New Mexico State Police said they executed a search warrant at the Tierra Blanca High Country Youth Program as part of an investigation of abuse. But the teens between the ages of 13 and 17 weren't at the 30,000-acre compound in Sierra County and neither was program operator Scott Chandler.

Police said Children Youth and Families Department officials also went to the ranch to serve orders to Chandler to hand over the custody of the teens.

"At this time, Scott Chandler is a person if interest in this case," said Sgt. Emmanuel Gutierrez, a state police spokesman. "This is an active investigation and all leads are still being followed. At this point and time, State Police has not been able to confirm a location or the safety" of the teens.

Program operators had been ordered to send the kids back to their parents or surrender them to the state after staff members were accused of beating and shackling students.

Ranch attorney Pete Domenici Jr. said in a statement earlier Friday that the boys had been "on a previously scheduled activity away from the ranch for several days. They are safe and have already been picked up by their parents, or their parents are en route to pick them up."

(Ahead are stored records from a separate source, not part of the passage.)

Simulation summary

With r2SCAN, we obtain for the (110) surface of Hg27S26Cl (space group F-43m) a surface formation energy of 0.24 J/m².
Calculations on MnFe<sub>3</sub>Ga<sub>2</sub> (space group No. 65) with r2SCAN yield a calculated density of 7.83 g cm⁻³, a formation energy ΔE<sub>cp</sub> relative to the most competing phases of 74 meV atom⁻¹, an E<sub>coh</sub> per atom of 3.91 eV per atom and a total density of states (TDOS) at E<sub>F</sub> of 0.48 per eV per atom.
With r2SCAN, we obtain for ZrAuGa<sub>2</sub> (space group No. 123) an elastic shear modulus of 53 GPa and a tensile modulus of 139 GPa.
With r2SCAN, we obtain for Ta<sub>6</sub>MoFe (space group No. 200) a maximum local magnetic moment of 2.56 μ_B, a net magnetization of 0.00 T, a modulus of the electron spin polarization P(E<sub>F</sub>) of 0.00 % and a magnetic energy difference ΔE = E<sub>other</sub> − E<sub>FM</sub> (lowest-energy other order) of -184 meV per magnetic atom.
Calculations on Zn<sub>2</sub>MnTa<sub>2</sub>O<sub>8</sub> (space group No. 15) with r²SCAN+U yield a magnetic moment per atom of 0.00 μ_B/atom.
With an optimally tuned hybrid with spin-orbit coupling, we obtain for BaNb<sub>2</sub>V<sub>2</sub>O<sub>11</sub> (space group No. 166) a computed energy gap of 4.02 eV.
With r²SCAN+rVV10, we obtain for La5Bi2Sb2 (space group C2/m) a computed energy gap of 0.00 eV.
With B3LYP, we obtain for Cu<sub>8</sub>Sn<sub>3</sub>AsS<sub>12</sub> (space group No. 1) a calculated density of 4.30 g cm⁻³ and a formation energy ΔE<sub>cp</sub> relative to the most competing phases of 33 meV atom⁻¹.
With r²SCAN+rVV10, we obtain for the (-111) surface of MoGa15Ge4Sb8Te4 (space group P1) a surface formation energy of 0.78 J/m².
With r2SCAN, we obtain for SrAlF<sub>5</sub> (space group No. 14) a magnetic moment per atom of 0.00 μ_B/atom.
With r2SCAN, we obtain for ZrMnGe (space group No. 62) a maximum local magnetic moment of 3.47 μ_B, a net magnetization of 0.00 T, a modulus of the electron spin polarization P(E<sub>F</sub>) of 0.00 % and a magnetic energy difference ΔE = E<sub>other</sub> − E<sub>FM</sub> (lowest-energy other order) of -47 meV per magnetic atom.
Calculations on HfSnO<sub>4</sub> (space group No. 65) with evGW0 from r²SCAN yield a minimum direct band gap (evGW0) of 4.97 eV.
Calculations on interstitial H in ZnIn2SnAs4 (space group I-42m) with r²SCAN+rVV10, against HSE06's band edges yield a H⁺ interstitial formation energy at the valence band edge of 1.06 eV.
With r2SCAN, we obtain for InTi<sub>4</sub>N<sub>3</sub> (space group No. 194) a calculated density of 6.12 g cm⁻³, a formation energy ΔE<sub>cp</sub> relative to the most competing phases of -13 meV atom⁻¹, an E<sub>coh</sub> per atom of 6.02 eV per atom and a total density of states (TDOS) at E<sub>F</sub> of 0.23 per eV per atom.
With r2SCAN, we obtain for MnPdAs (space group No. 216) an average volume per atom of 17.7 A^3/atom.
With r2SCAN, we obtain for LiGdMo<sub>2</sub>O<sub>8</sub> (space group No. 13) an elastic shear modulus of 34 GPa and a tensile modulus of 91 GPa.
Calculations on Zn<sub>2</sub>SnSiN<sub>4</sub> (space group No. 7) with a search for surface states (r²SCAN+rVV10) (remark: may differ on a face or cut of like energy) yield a computed total extent of surface states into the band gap of 0.73 eV, a computed in-gap extent of occupied surface states above the bulk VBM of 0.32 eV and a computed in-gap extent of unoccupied surface states below the bulk CBM of 0.41 eV.
With r²SCAN+rVV10, we obtain for the (121) facet of Li<sub>2</sub>ZnGeTe<sub>4</sub> (space group No. 82) a surface formation energy of 0.47 J/m².
With HSE06, we obtain for YWN<sub>3</sub> (space group No. 15) a computed minimum direct band gap of 3.54 eV.
With r²SCAN+U+rVV10, we obtain for ZnMnTeO6 (space group P312) an E<sub>f</sub> of -1.53 eV per atom.
Calculations on Mg<sub>3</sub>ZnS<sub>4</sub> (space group No. 121) with r2SCAN yield an E<sub>f</sub> of -1.48 eV per atom.
With r²SCAN with spin-orbit coupling, by independent particles and with the shift to G0W0's gap, at long wavelengths, we obtain for CaBiO2Cl (space group P21/m) (gap: G0W0, wavelength: 589, thickness: 500) a zero-frequency IPA refractive index n(0) including spin–orbit interaction of 1.92 and a long-wavelength birefringence in the independent-particle approximation with spin-orbit coupling of 0.109.
Calculations on Zr<sub>4</sub>MoC<sub>5</sub> (space group No. 166) with r2SCAN yield an elastic shear modulus of 178 GPa and a tensile modulus of 433 GPa.
Calculations on the (11-20) surface of SrAl5 (space group P6/mmm) with r²SCAN+rVV10 yield a work function of 3.95 eV.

Domenici accused the state of escalating the situation by failing to agree to an emergency hearing in a lawsuit the ranch filed earlier this week over what the suit contends was an improperly handled investigation.

"We attempted to avoid exactly this type of situation by requesting an emergency hearing," he said.

Several calls Friday night to Domenici about the status of the teens weren't immediately returned.

Officers at the high desert ranch about seven miles from the town of Hillsboro said that everything looked normal when they arrived. They said there were personal belongings and no indication anyone left in a hurry.

Gutierrez said police launched aircraft and off-road vehicles and called in help from local law enforcement agencies to search the ranch.

Last week, the Albuquerque Journal reported state authorities were investigating claims that teenage boys were beaten and forced to wear leg shackles and handcuffs for minor violations of rules at the unlicensed program.